Kenyans sue UK gov’t for colonial land theft

Multinational corporations continue to make massive profits from tea plantations on stolen land.

A group of Kenyans has filed a suit against the British government at the European Court of Human Rights (ECHR).

They are seeking an investigation and eventual compensation for land stolen under colonial rule.

The ECHR is not a European Union body, and the UK is party to it.

“The UK government has ducked and dived, and sadly avoided every possible avenue of redress. We have no choice but to proceed to court for our clients so that history can be righted,” said lawyer Joel Kimutai Bosek, who is representing the group in Kenya’s western Kericho region.

Much of the land taken in Kericho is now home to tea plantations that make foreign corporations millions every year, as Kenya is the world’s leading black tea exporter by volume. 

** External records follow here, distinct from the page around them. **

Simulation summary

| Crystal | Symmetry | Case | Theory | Remark | Result | expt. |
|---|---|---|---|---|---|---|
| SnCO<sub>4</sub> | Cc, #9 | - | PBE | doubtful: it includes the strain energy of another functional's geometry | formation energy from the elements -1.11 eV per atom | - |
| 2H-tungsten disulfide | - | +3% biaxial strain in the (0001) plane, other dimensions held | rVV10 | without LO-TO splitting | highest-frequency Γ mode without LO–TO splitting 401 cm^-1 | WS2 (P63/mmc): highest zone-centre phonon = 438 cm⁻¹ (at 300 K, by infrared reflectance, on a pressed pellet) |
| NbWO<sub>4</sub> | Cmmm, #65 | -1.5% uniaxial strain along [100] | PET-OMAD-S (machine-learned potential) | - | mean atomic volume 11.2 Å3/atom | - |
| ordered Mg<sub>0.25</sub>Cd<sub>0.25</sub>Zn<sub>0.5</sub>O | P3m1, #156 | - | PBE | - | direction-averaged hole mass m<sub>h</sub> (harmonic mean) 0.533 m_0; modulus of rigidity (Hill average) 32.61 GPa; Hill-averaged Young's modulus 89.18 GPa; c<sub>11</sub> 156.0 GPa; c<sub>12</sub> 87.60 GPa | - |
| Ta<sub>3</sub>VO<sub>10</sub> | Pm, #6 | +2.4% biaxial strain in the (001) plane | LDA | - | a-axis length 3.940 Å; unit-cell edge length b 3.843 Å; length of lattice vector c 12.38 Å; mass density 6.677 g/cm³; avg. NN distance r<sub>NN</sub> 1.838 Å; shortest Ta nearest-neighbour distance 1.820 Å | - |
| ordered Sr<sub>0.5</sub>Ca<sub>0.5</sub>HfO<sub>3</sub> | P4/mmm, #123 | at 8 GPa | HSE06@PBE | - | calculated direct band gap 5.763 eV | - |
| ordered Mg<sub>0.5</sub>Zn<sub>0.5</sub>O | P-4m2, #115 | +1% biaxial strain in the (001) plane | LDA | - | mean atomic volume 11.4 Å3/atom | - |
| Nd₂AlGaO₆ | R3̄ | biaxial ε∥ = -1.5%, (0001) plane | PW91 | - | calculated VBM–CBM gap 0.00 eV | - |
| NaBi2 | Fd-3m | - | PET-OMAD-S (machine-learned potential) | without LO-TO splitting | highest-frequency Γ mode without LO–TO splitting 116 cm^-1 | - |
| GaScAl<sub>2</sub>O<sub>6</sub> | R3, #146 | -0.75% biaxial strain in the (0001) plane | LDA | - | calculated direct band gap 4.820 eV | - |
| sodium bismuthate (NaBiO<sub>3</sub>) | C2/m, #12 | - | PBEsol | - | polycrystalline transverse sound velocity 1.977 km/s; Debye characteristic temperature from elastic data 265.5 K | - |
| cubic tungsten trioxide | - | -2.4% uniaxial strain along [111] | PBEsol | - | energy relative to the unstrained structure 4.788 meV per atom; uniaxial stress (tension positive) -4.415 GPa | - |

“Today, some of the world’s most prosperous tea companies, like Unilever, Williamson Tea, Finlay’s and Lipton, occupy and farm these lands and continue to use them to generate considerable profits,” the plaintiffs said in a statement.

The United Nations has said more than half a million Kenyans from the Kericho area suffered gross violations of human rights, including unlawful killings and displacement, during British colonial rule, which ended in 1963.

Many continue to suffer economic consequences from the theft of their land, the United Nations has also said.

The British government has rarely apologised or offered redress for crimes committed by its colonial forces.

However, in 2013, it agreed on a multimillion dollar compensation settlement for Kenyans tortured by British soldiers during an uprising that occurred shortly before the end of colonial rule.

UK officials have yet to comment on the lawsuit.